Along with the advent of the ideal of the international liberal state in central-eastern Europe and the universalist aspirations of the political world of the 1990s, international crime, terrorism, drug-trafficking, money-laundering, industrial espionage, and mass fraud are also on the rise.
On the one hand, these violent types of criminality in the overall amount probably do not cause such global damages, and do not lead to such global security crises, as do international terrorism or organised narcotics-trafficking. On the other hand, they directly reflect the damages to social fabric that characterise many contemporary societies. By generating an intensive fear in the population, they contribute to the erosion of trust in the ability of the criminal justice system to offer adequate protection. This is precisely why violent crime, traditionally seen as an internal or domestic type of criminality (terrorism or drug-trafficking can be seen in some way as international), worries the populations of democratic societies most of all, and induces them increasingly to opt for strategies of repressive dealing with criminally deviant individuals and groups. This sort of discourse of political legitimation is reflected today in the popular initiatives in many countries for the introduction or reintroduction of the death penalty, for increased use of life imprisonment, and for other Draconian penal responses to criminality.
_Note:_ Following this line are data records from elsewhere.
HSE06 predicts that Cu<sub>2</sub>SrSiAs (space group I4mm) (in the SrPd<sub>2</sub>SiAs lattice) has a D(E) averaged from about 0.2 eV below to about 0.2 eV above E<sub>F</sub> of 0.200 states/eV per atom.

HSE06 gives Pt<sub>3</sub>YP (space group P4mm) a D(E) averaged from about 0.2 eV below to about 0.2 eV above E<sub>F</sub> of 0.329 states/eV per atom, a shear modulus (VRH average) of 78.69 GPa, a VRH-averaged elastic modulus E of 206.6 GPa, an elastic stiffness coefficient c<sub>11</sub> of 260.4 GPa, an elastic stiffness coefficient c<sub>12</sub> of 145.2 GPa and an elastic stiffness coefficient c<sub>13</sub> of 129.0 GPa.

r²SCAN predicts that Ni<sub>4</sub>CoMn (space group Pmm2) has a D(E) averaged from about 0.2 eV below to about 0.2 eV above E<sub>F</sub> of 0.808 states/eV per atom, a spin polarization near the Fermi level of -62.34 % and a maximum local spin moment of 3.651 Bohr magnetons.

r2SCAN+SOC predicts that Ru<sub>2</sub>TaGe (space group Fm-3m) has a D(E) averaged from about 0.2 eV below to about 0.2 eV above E<sub>F</sub> of 1.301 states/eV per atom and a mean carrier speed at the Fermi energy of 1.811 10⁵ m/s.

MVS gives Ti<sub>2</sub>SiN (space group R3m) a D(E) averaged from about 0.2 eV below to about 0.2 eV above E<sub>F</sub> of 0.287 states/eV per atom and a mean carrier speed at the Fermi energy of 5.834 10⁵ m/s.

HSE06 predicts that CaZnGa2Al (space group I-4m2) (+3% biaxial strain in the (001) plane, other dimensions held) has a D(E) averaged from about 0.2 eV below to about 0.2 eV above E<sub>F</sub> of 0.195 states/eV per atom, a total energy per atom referenced to zero strain of 15.78 meV/atom and a mean in-plane stress (negative in compression) of 3.930 GPa.

r²SCAN gives WGeSi (space group P-62m) (in the RuGeSi lattice) (remark: doubtful) a D(E) averaged from about 0.2 eV below to about 0.2 eV above E<sub>F</sub> of 0.498 states/eV per atom.

LDA gives OsV<sub>5</sub> (space group Cmmm) a D(E) averaged from about 0.2 eV below to about 0.2 eV above E<sub>F</sub> of 0.985 states/eV per atom.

DFT results

1. Y₄Hf₃ [I4/mmm]: PET-OMat-S (machine-learned potential) elastic constant C44 30.14 GPa, Poisson's ratio (Hill average) 0.312, longitudinal speed of sound in a polycrystal 3.244 km/s, transverse speed of sound in a polycrystal 1.695 km/s, elastic Debye temperature 187.0 K
2. Nb₇Mo [I4/mmm]: r²SCAN bulk modulus 184 GPa
3. HfPo [P6₃/mmc]: r²SCAN (remark: doubtful) mean Fermi velocity 4.079 10⁵ m/s
4. VAsSiO [Pmma]: PET-OMat-S (machine-learned potential) (remark: without LO-TO splitting) highest zone-center phonon frequency 466 cm-1
5. Cr₂Hf₂C₃ [C2/m]: r²SCAN lattice constant a 10.70 Å, lattice constant b 3.106 Å, lattice constant c 5.201 Å, density 10.19 g/cm³, mean distance to the nearest neighbour 2.037 Å, β of the conventional cell 110.4 °
6. BiGaSeO₆ [P312]: HSE elastic constant C44 77.70 GPa, Poisson's ratio (Hill average) 0.300, longitudinal speed of sound in a polycrystal 6.065 km/s, transverse speed of sound in a polycrystal 3.239 km/s, elastic Debye temperature 470.7 K
7. TaHf₇N₄ [P3m1]: HSE calculated band gap 0.00 eV
8. SrB₂PbO₆ [R-3]: HSE calculated band gap 3.56 eV
9. HgHO [C2/m]: r2SCAN+D3(BJ) mean electron effective mass 0.26 m_e
10. bulk Janus 2H-MoSSe: r2SCAN+rVV10 calculated smallest direct gap 1.656 eV
11. Ba₂Ag₂SnSe₄S [Cm]: PET-OMAD-S (machine-learned potential) (remark: without LO-TO splitting) highest zone-center phonon frequency 208 cm-1
12. InBiTa₂O₈ [I-4], constrained to the InBiV₂O₈ lattice: GAM calculated band gap 2.23 eV
13. La₅Si₂O₁₂ [C2/m]: SevenNet-0 (machine-learned potential) volume 14.5 Å³/atom
14. CsSrP [P4/nmm]: MACE-MPA-0 (machine-learned potential) lowest optical phonon at the zone centre (negative if imaginary) 49.39 cm⁻¹
15. Ni2Fe2Co2Pd [Pm], Pm order with 42% unlike pairs: HSEsol density of states within about 0.4 eV of the Fermi level 0.375 states/eV per atom, spin polarisation near the Fermi level -43.55 %, largest spin moment on one atom 3.253 μB
16. PbCd₂Se₂Te [P3m1], constrained to the PbMg₂Se₂Te lattice: r²SCAN density of states within about 0.2 eV of the Fermi level 0.048 states/eV per atom
17. C₃₀H₁₈ [C2/c], under 8 GPa pressure: HSE06+D3 calculated band gap 1.30 eV
18. KBi₂NbO₆ [R3]: LAK (remark: doubtful: it includes the strain energy of another functional's geometry) formation energy -2.00 eV/atom
19. Ti₅Mg₃ [Cmmm]: PET-MAD-S 1.6 (machine-learned potential) shear modulus (Hill average) 34.86 GPa, Young's modulus (Hill average) 90.88 GPa, Poisson's ratio (Hill average) 0.303, longitudinal speed of sound in a polycrystal 5.945 km/s, transverse speed of sound in a polycrystal 3.158 km/s, elastic Debye temperature 396.9 K
20. SbN₉ [R-3], under 1 GPa pressure: HSE12s calculated smallest direct gap 3.728 eV, median energy of the optical transitions 6.746 eV
21. Ti₂WMoC₄ [C2/m]: r²SCAN elastic Debye temperature 771.5 K
22. C₆H₁₁Cl₃O₂ [P2₁/c], under 4 GPa pressure: DD-RSH-CAM calculated band gap 9.28 eV
23. ScCr₂Si₂ [I4/mmm]: GGA-PBEsol (remark: not the ground state) density 4.781 g/cm³, mean distance to the nearest neighbour 2.445 Å, lattice constant a 3.660 Å, lattice constant c 10.64 Å, mean distance from the Sc site to its 16 nearest neighbours 3.033 Å
24. FeMnPt₃Ni [P4mm], under 6 GPa pressure: r²SCAN (remark: not the ground state) net magnetic moment 1.45 μB/atom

The populations of central and eastern European countries, after the disintegration of the Soviet Union which provided the ideological umbrella for the former systems in the region, are no less caught by this tide of worry about the questions of security and social control policy, particularly regarding criminal policy. Their recently liberalised societies are experiencing changes which are fully representative of the well-known phenomena of security crises in advanced liberal systems, but are also, in important aspects, a novelty for societies once governed by an ideology and a Party that maintained a firm direction of control. These societies are not used to high rates of irrational individual crimes, such as the so-called serial murders, or highly organised drug-trading or money-laundering chains. The rebellion against the security crisis is loud, and the confusion is even greater. What Emil Durkheim called anomie, a lack of clear social norms or a mutual clash of norms, is an overwhelming reality in the post-communist world. Criminology and criminal law, like elsewhere in the world, seem unable to offer a quick and conclusive answer to this confusion and to the questions that arise from it. Part of the reason for this is in the very structure of the transition of post-communist societies, and particularly of those in central Europe. The silence of criminology and criminal law is greater and deeper where the emphasis of explanatory efforts is not on the questions of social justice and possibilities for a benevolent and minimally intrusive social control, but almost entirely, and almost only, on economic questions. The latter relate to conditions for a stable influx of capital and foreign investments, penetration into the foreign markets in western Europe and Asia, liberalisation of trade and other economic aspects of the legislation, harmonisation of the taxation system with the systems of the closest western markets (for central Europe, this refers mainly to the European Union market), etc.